With MariaDB you get a solid DB up and running in a matter of minutes and upgrading is simple and easy. We have never, not a single time in 20 years experienced any problems.
I absolute hate the administration part of working with PostgreSQL, so much so that I have decided to remove it and never use it again on our servers.
plus, its like 30 seconds to setup: install, add a role, and maybe adjust hba.conf for access control settings for the local machine.
the fact you were able to 'remove it and never use it on your servers' means you don't really need a DB like postgresql (or mariadb/mysql). you clearly don't have any data gravity problems if it was that easy and you were allowed to make that decision unilaterally.
I have also set up MariaDB, Percona, MySQL, Oracle, and SQL Server.
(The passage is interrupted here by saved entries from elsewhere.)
E_g(Sr3AlSb3) = 0.7 eV. UAl3 has a band gap of 0 eV. It is a metal. The band gap is 2.66 eV in K2Ag2SnS4, against 1.8 eV in Ag2CrO4.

RbCr(SO4)2(H2O)12 (cubic) by measurement -> melting point 107 °C
TeO2 by measurement -> melting point 732 °C
InP (zincblende) by measurement -> melting point 1070 °C
HF (solid) by measurement -> melting point -83.55 °C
The conduction band of GaSe0.7Te0.3 lies around 1.79 eV above its valence band. The band gap is 2.61 eV in Cu1.1Al0.9Se1.9, against 1.65 eV in ThSeO. The band gap in CsH3(SeO3)2 amounts to around 4.77 eV.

BaGa2SiS6 is a wide-gap material whose bandgap is approximately 3.75 eV. The conduction band of Tl3AsS4 lies about 1.8 eV above its valence band. For TlBiS2, $E_g$ = 0.4 eV. The valence and conduction bands of PtS2 are separated by 0.95 eV.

Laboratory data

- CoCO3 (hexagonal): standard entropy (lab-measured) 89 J/(mol K)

Experimental results

## CBr4
Lab-measured results
band gap: 3.7 eV

## Ni2Te3O8
Lab-measured results
band gap: 3.8 eV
Consider Al2O3 (sapphire), which has a bandgap of about 9.0 eV.

Consider Ba2WO5, which has a bandgap of around 3.9 eV.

Values from experiment

- CdTiO3 (R-3, polycrystal, ilmenite structure): transverse speed of sound (experimental) 3.23 km/s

Energy gap
- Li3Ge3Se6: 2.08 eV
- ZGP: 2.2 eV
- Ca3Al2Ge3O12: 6.0 eV
- lithium magnesium germanate (Li2MgGeO4): 5.47 eV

compound, source, refractive index
CdS (at luminescence light), measured, 2.6
"(NH4)2HPO4 (P21/c, at 589 nm, monoclinic)", measured, 1.52
"CaNd2Si2O8 (at 589 nm, hexagonal, in the basal plane)", measured, 1.903
Ag (at 633 nm), measured, 0.067
"InN (infrared, high-frequency limit, approximate, 300 K)", measured, 2.9
"KAlSiO4 (at 589 nm, kaliophilite, greatest principal value)", measured, 1.537
"Te (at 627 nm, in the basal plane)", measured, 5.97
"Fe2(SO4)3(H2O)6 (at 589 nm, lausenite, least principal value)", measured, 1.605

Zn2SiO4 (R-3, willemite, in the basal plane) by measurement -> refractive index 1.7
Y3Al5O12 (Ia-3d, at 1064 nm, garnet) by measurement -> refractive index 1.8152
KNO3 (at 589 nm, greatest principal value) by measurement -> refractive index 1.5064
K2La(NO3)5(H2O)2 (at 546.1 nm, least principal value) by measurement -> refractive index 1.5008
LaSc3(BO3)4 (at 1000 nm, along y) by measurement -> refractive index 1.8272
Te (at 5300 nm, in the basal plane, 293 K) by measurement -> refractive index 4.86
ZnO (powder, pigment, single average value) by measurement -> refractive index 2.02
AlSb (near the band gap wavelength) by measurement -> refractive index 3.4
Measured properties

composition, source, band gap [eV]
CaI2, experimental, 6.0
Table 5. Bandgap of some solids
Material	Eg (eV)
TiRh	0
La2TiZnO6	3.9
The band gap in ZnAs amounts to 0.9 eV. GeAs₂ is known to have a band gap of 1.06 eV.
For Ag2GeTe3, the gap is around 0.25 eV. AgSbS2 is a semiconductor whose gap is 1.72 eV.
AgTlTe (Pnma, 298 K) | lab-measured | formation enthalpy -63.59 kJ/mol
Ga2Ru (Fddd, give or take 0.017, by direct synthesis calorimetry) | lab-measured | formation enthalpy -123 kJ/mol
TiZn2O4 (Fd-3m, 298.15 K) | lab-measured | formation enthalpy -1652 kJ/mol
AuBr (P42/ncm, powder, 298.15 K) | lab-measured | formation enthalpy -14 kJ/mol
FeClO (Pmmn, powder, 298.15 K) | lab-measured | formation enthalpy -411 kJ/mol
NdPt5 (P6/mmm, powder) | lab-measured | formation enthalpy -330 kJ/mol
Ti6Ge5 (Ibam, give or take 0.052, by the third law with an estimated entropy, at 298 K, by Knudsen effusion mass spectrometry) | lab-measured | formation enthalpy -772 kJ/mol
Sm2Sn2O7 (Fd-3m) | lab-measured | formation enthalpy -3059 kJ/mol
ScNi (Pm-3m, powder) | lab-measured | formation enthalpy -89.4 kJ/mol
ScIr2 (Fd-3m, by direct synthesis calorimetry) | lab-measured | formation enthalpy -199 kJ/mol
USi (I4/mmm, 298 K) | lab-measured | formation enthalpy -86.39 kJ/mol
CoF2 (P42/mnm, 298 K) | lab-measured | formation enthalpy -692 kJ/mol
NaNbO3 (Pbcm, powder, orthorhombic perovskite, 298 K) | lab-measured | formation enthalpy -1299 kJ/mol
C2H5NO2 (P21, 298.15 K) | lab-measured | formation enthalpy -528.1 kJ/mol
Ca2V2O7 (P-1, 298 K) | lab-measured | formation enthalpy -3083 kJ/mol
Ni2TiIn (Fm-3m, by high-temperature direct reaction calorimetry) | lab-measured | formation enthalpy -114 kJ/mol
Ni2TiIn (Fm-3m, 298 K) | lab-measured | formation enthalpy -114 kJ/mol
Mo5Si3 (I4/mcm, 298 K) | lab-measured | formation enthalpy -314.4 kJ/mol
GaS (P63/mmc, 298 K) | lab-measured | formation enthalpy -210 kJ/mol
NiAl2O4 (Fd-3m, 298 K) | lab-measured | formation enthalpy -1921 kJ/mol
Ca2SiO4 (P21/c, powder, 298 K) | lab-measured | formation enthalpy -2308 kJ/mol
AlPO4 (P3121, powder) | lab-measured | formation enthalpy -1734 kJ/mol
LiAlH4 (P21/c) | lab-measured | formation enthalpy -118.9 kJ/mol
Sr2TiO4 (I4/mmm, 298 K) | lab-measured | formation enthalpy -2288 kJ/mol
CuS (P63/mmc, 298 K) | lab-measured | formation enthalpy -54 kJ/mol
Cu3SbS3 (P21/c, powder, 298 K) | lab-measured | formation enthalpy -219 kJ/mol
Mg(HO)2 (P-3m1, at 298 K) | lab-measured | formation enthalpy -924.3 kJ/mol
CaF2 (Fm-3m, powder, 298 K) | lab-measured | formation enthalpy -1221 kJ/mol
Na3Sb (P63/mmc, 298 K) | lab-measured | formation enthalpy -200 kJ/mol
Pd2In (Pnma, powder, 320 K) | lab-measured | formation enthalpy -181.2 kJ/mol
MnSb (P63/mmc, 298 K) | lab-measured | formation enthalpy -50 kJ/mol
PtSc (Pm-3m) | lab-measured | formation enthalpy -209.6 kJ/mol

Experimental results

Ir0.616Rh0.384 (polycrystal, 25 wt% Rh, 403 K) was studied experimentally, and its linear thermal expansion coefficient equals 7.63 10⁻⁶/K.
As measured, Sc2(MoO4)3 (orthorhombic, along a, 183 to 298 K) is found to have a linear thermal expansion coefficient of -8.41 10⁻⁶/K.
As measured, Ni (mean, up to 420 C) is found to have a linear thermal expansion coefficient of 13.2 10⁻⁶/K.
Be2C (mean, 293 to 973 K) was studied experimentally, and its linear thermal expansion coefficient equals 10.5 10⁻⁶/K.
BeO (ceramic, 99.5% BeO, 298 to 973 K) was studied experimentally, and its linear thermal expansion coefficient equals 9 10⁻⁶/K.
(ZrO2)0.88(Y2O3)0.12 (Fm-3m, polycrystal, cubic, 293 to 1773 K) was studied experimentally, and its linear thermal expansion coefficient equals 11.08 10⁻⁶/K.
As measured, ZrH1.9 (ε, tetragonal, 300 to 700 K) is found to have a linear thermal expansion coefficient of 7 10⁻⁶/K.
As measured, Sn (I41/amd, β, 373 K) is found to have a linear thermal expansion coefficient of 23.8 10⁻⁶/K.
As measured, La0.79Sr0.20MnO3 (298 to 1373 K) is found to have a linear thermal expansion coefficient of 12.4 10⁻⁶/K.
GaAs (doped) was studied experimentally, and its linear thermal expansion coefficient equals 6.4 10⁻⁶/K.
As measured, Al2O3 (ceramic, 99% alumina) is found to have a linear thermal expansion coefficient of 5.6 10⁻⁶/K.
FeF2 (tetragonal, along c, 298 K) was studied experimentally, and its linear thermal expansion coefficient equals -0.3 10⁻⁶/K.
Mo2Ti2AlC3 (ceramic, 350 to 1100 K) was studied experimentally, and its linear thermal expansion coefficient equals 11.3 10⁻⁶/K.
TbBaCo3ZnO7 (ceramic, mean, in air, oxygen content nonstoichiometric (delta), 298 to 1173 K) was studied experimentally, and its linear thermal expansion coefficient equals 9.45 10⁻⁶/K.
As measured, U (α, along c, 298 to 898 K) is found to have a linear thermal expansion coefficient of 32.6 10⁻⁶/K.
As measured, CaZr4(PO4)6 (NZP type, along a, 302 to 1273 K) is found to have a linear thermal expansion coefficient of -1.1 10⁻⁶/K.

All were roughly the same time/difficulty.
Scaling and clustering differs wildly between them, but initial setup is similar.
Also, rejecting a DB for initial setup is optimizing for the wrong thing. Your company can lose, at most, a day struggling with setup, but it can lose millions by dealing with poor security, lacking features, or outages.
It sounds like you need to treat your servers like cattle instead of pets, too[1].
Pick the tools which suit you best.
Take a deep breath - Life is full of choices
I really like that you don’t need Postgres passwords for localhost case - UID-based authentication is really nice, but I heard recent MariaDB support this as well.